Coupon Equivalent Rate (CER)

The coupon equivalent rate (CER), also known as the bond equivalent yield (BEY), is the effective yield on a zero-coupon bond when calculated as if it paid a coupon.

To calculate the coupon equivalent rate, use the following formula:

(Spread between current price and face value / current price) x (365 / time to maturity)
 
Note that some versions of the formula use a 365-day year while others use 360-day year. Both methods are very common.

Let's assume you have a choice between purchasing a $10,000 XYZ Company bond that pays a 5% coupon and matures in 90 days or purchasing a $10,000 zero-coupon bond from Company ABC.

The current price of the zero-coupon bond (issued by ABC) is $9,850, it matures in 90 days, and has a $10,000 face value. Which bond pays a higher interest rate?
 
Using the formula above, we can calculate that the CER of the ABC bond is:

($150/$9,850) x (365/90) = .061759 = 6.18%. By comparing this 6.18% with the 5% interest paid on the XYZ Company bond, we can see that the Company ABC bond pays a higher effective interest rate.

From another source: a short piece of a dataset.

3.046, 12.812], [0.008, 3.046, 12.812], [1.543, 0.448, 12.911], [4.619, 0.449, 12.911], [0.002, 5.867, 12.8], [3.078, 5.867, 12.8], [3.071, 7.714, 13.776], [-0.004, 7.714, 13.776], [3.08, 9.565, 14.772], [0.004, 9.565, 14.773], [4.625, 4.28, 14.825], [1.55, 4.28, 14.825], [4.624, 0.32, 15.013], [1.548, 0.32, 15.013], [4.604, 7.113, 15.083], [1.529, 7.113, 15.083], [0.017, 1.744, 15.251], [3.093, 1.744, 15.252], [0.026, 3.637, 16.133], [3.102, 3.637, 16.133], [-0.021, 5.508, 17.027], [3.057, 5.508, 17.032], [4.623, 10.754, 17.091], [1.548, 10.753, 17.092], [4.586, 6.907, 17.198], [1.51, 6.907, 17.194], [4.662, 3.04, 17.425], [1.586, 3.042, 17.426], [-0.028, 8.3, 17.416], [3.05, 8.3, 17.412], [0.01, 10.168, 18.386], [3.091, 10.169, 18.387], [0.089, 1.394, 19.35], [3.169, 1.396, 19.354], [4.492, 6.68, 19.307], [1.431, 6.681, 19.294], [4.708, 2.797, 19.552], [1.631, 2.79, 19.552], [4.618, 9.556, 19.68], [1.55, 9.554, 19.671], [0.052, 4.198, 19.629], [3.126, 4.196, 19.638], [-0.214, 6.085, 20.555], [2.856, 6.086, 20.566]]}, "structure_relaxed_in_r2scan": {"lattice_angstrom": [[6.152, 0.0, 0.0], [0.0, 10.655, 0.0], [-2.145, 5.282, 36.16]], "species": ["Ti", "Ti", "N", "N", "Ti", "Ti", "Ti", "Ti", "Ti", "Ti", "N", "N", "N", "N", "N", "Ti", "Ti", "Ti", "Ti", "Ti", "Ti", "Ti", "Ti", "C", "C", "C", "C", "C", "C", "C", "C", "Si", "Si", "Si", "Si", "Si", "Si", "Si", "Si", "C", "C", "C", "C", "C", "C", "C", "C", "Si", "Si", "Si", "Si", "Si", "Si", "Si", "Si", "C", "C", "C", "C", "C", "C", "C", "C", "Si", "Si", "Si", "Si", "Si", "Si", "Si", "Si", "C", "C", "C", "C", "C", "C", "C", "C", "Si", "Si", "Si", "Si", "Si", "Si", "Si", "Si", "C", "C", "C", "C", "C", "C", "C", "C", "Si", "Si", "Si", "Si", "Si", "Si", "Si", "Si", "C", "C", "C", "C", "C", "C", "C", "C", "Si", "Si", "Si", "Si", "Si", "Si", "Si", "Si", "C", "C", "C", "C", "C", "C", "C", "C", "Si", "Si", "Si", "Si", "Si", "Si", "Si", "Si", "C", "C", "C", "C", "C", "C", "C", "C", "Si", "Si", "Si", "Si", "Si", "Si", "Si", "Si", "C", "C", "C", "C", "C", "C", "C", "C", "Si", "Si", "Si", "Si", "Si", "Si", "Si", "Si", "N", "N", "N", "N", "Ti", "Ti", "Ti", "Ti", "Ti", "Ti", "Ti", "Ti", "N", "N", "Ti", "Ti", "Ti", "Ti", "N", "N", "Ti", "Ti", "Ti", "Ti", "N", "N", "Ti", "Ti", "Ti", "Ti", "N", "N", "Ti", "Ti", "Ti", "Ti", "N", "N", "Ti", "Ti", "Ti", "Ti", "N", "N", "Ti", "Ti", "Ti", "Ti", "N", "N"], "cartesian_positions_angstrom": [[2.034, 2.439, -14.553], [5.083, 2.451, -14.483], [3.675, 3.941, -14.38], [0.565, 3.84, -14.326], [1.096, 7.869, -14.395], [4.177, 7.892, -14.381], [0.21, 10.533, -14.262], [3.321, 10.616, -14.269], [2.255, 5.295, -14.181], [5.354, 5.297, -14.181], [2.802, 7.084, -13.173], [3.291, 1.66, -13.158], [5.865, 7.081, -13.171], [1.552, 9.69, -13.078], [4.602, 9.671, -13.069], [3.428, 3.563, -12.279], [0.298, 3.608, -12.204], [1.528, 0.918, -12.07], [6.046, 8.799, -12.042], [2.945, 8.804, -12.038], [4.667, 0.868, -11.973], [1.402, 6.274, -11.926], [4.48, 6.266, -11.927], [1.568, 2.664, -10.455], [4.627, 2.662, -10.449], [3.081, 10.661, -10.411], [3.068, 5.336, -10.406], [6.147, 5.334, -10.403], [0.007, 10.65, -10.409], [1.514, 7.995, -10.381], [4.59, 7.993, -10.38], [4.62, 4.422, -9.8], [0.02, 1.796, -9.804], [1.552, 4.423, -9.792], [3.084, 1.794, -9.781], [1.536, 9.78, -9.754], [4.607, 9.77, -9.744], [6.132, 7.095, -9.723], [3.055, 7.096, -9.722], [0.003, 1.778, -7.896], [4.611, 4.435, -7.892], [1.535, 4.434, -7.889], [3.078, 1.777, -7.884], [1.54, 9.768, -7.869], [4.614, 9.769, -7.865], [6.147, 7.1, -7.852], [3.071, 7.101, -7.85], [-0.002, 3.55, -7.256], [3.075, 3.55, -7.252], [4.617, 0.895, -7.25], [1.539, 0.893, -7.25], [4.61, 6.202, -7.237], [1.533, 6.202, -7.236], [0.001, 8.88, -7.234], [3.074, 8.881, -7.232], [3.075, 8.876, -5.344], [-0.0, 8.877, -5.345], [4.615, 0.887, -5.354], [3.075, 3.549, -5.354], [1.537, 0.887, -5.353], [-0.001, 3.549, -5.356], [4.612, 6.209, -5.346], [1.536, 6.209, -5.346], [4.614, 9.768, -4.722], [1.538, 9.768, -4.722], [-0.0, 1.776, -4.725], [4.613, 4.435, -4.724], [3.076, 1.776, -4.726], [1.537, 4.435, -4.724], [-0.001, 7.1, -4.722], [3.075, 7.099, -4.721], [4.614, 9.767, -2.836], [1.538, 9.767, -2.836], [0.0, 1.776, -2.836], [4.614, 4.44, -2.836], [3.076, 1.776, -2.836], [1.538, 4.44, -2.836], [0.0, 7.103, -2.836], [3.076, 7.103, -2.836], [0.0, 0.0, -2.205], [3.076, 0.0, -2.205], [1.538, 2.664, -2.205], [0.0, 5.327, -2.205], [4.614, 2.664, -2.205], [3.076, 5.327, -2.205], [1.538, 7.991, -2.205], [4.614, 7.991, -2.205], [0.0, 0.0, -0.312], [3.076, 0.0, -0.312], [1.538, 2.664, -0.312], [0.0, 5.327, -0.312], [4.614, 2.664, -0.312], [3.076, 5.327, -0.312], [1.538, 7.991, -0.312], [4.614, 7.991, -0.312], [4.614, 9.767, 0.312], [1.538, 9.767, 0.312], [0.0, 1.776, 0.312], [4.614, 4.44, 0.312], [3.076, 1.776, 0.312], [1.538, 4.44, 0.312], [0.0, 7.103, 0.312], [3.076, 7.103, 0.312], [4.614, 9.767, 2.199], [1.538, 9.767, 2.199], [0.0, 1.776, 2.199], [4.614, 4.44, 2.199], [3.076, 1.776, 2.199], [1.538, 4.44, 2.199], [0.0, 7.103, 2.199], [3.076, 7.103, 2.199], [3.076, 8.879, 2.83], [0.0, 8.879, 2.83], [4.614, 0.888, 2.83], [3.076, 3.552, 2.83], [1.538, 0.888, 2.83], [0.0, 3.552, 2.83], [4.614, 6.215, 2.83], [1.538, 6.215, 2.83], [3.076, 8.871, 4.709], [0.001, 8.871, 4.709], [4.614, 0.889, 4.715], [3.076, 3.562, 4.728], [1.538, 0.89, 4.715], [0.001, 3.562, 4.728], [4.614, 6.22, 4.732], [1.538, 6.22, 4.732], [4.614, 9.759, 5.326], [1.538, 9.759, 5.326], [0.001, 1.784, 5.339], [4.614, 4.452, 5.366], [3.076, 1.784, 5.339], [1.538, 4.452, 5.367], [0.0, 7.106, 5.369], [3.076, 7.106, 5.369], [1.539, 9.756, 7.187], [4.614, 9.756, 7.187], [0.001, 1.789, 7.218], [3.077, 1.79,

Typically, an investor in coupon-paying bonds calculates his or her yield based on the coupon rate and the face value of the bond. But these two bases do not apply to zero-coupon bonds.
 
Although it is important to remember that zero coupon bonds do pay interest, but the issuer pays it out upon maturity instead of every six months. Also, zero-coupon bonds are not sold at face value; they are sold at a discount, and at maturity the investor typically receives more than what he or she invested.
 
Thus, the CER uses the investor's actual initial investment as a basis for calculating yield, allowing the investor to compare yields from zero-coupon with bonds that pay coupons.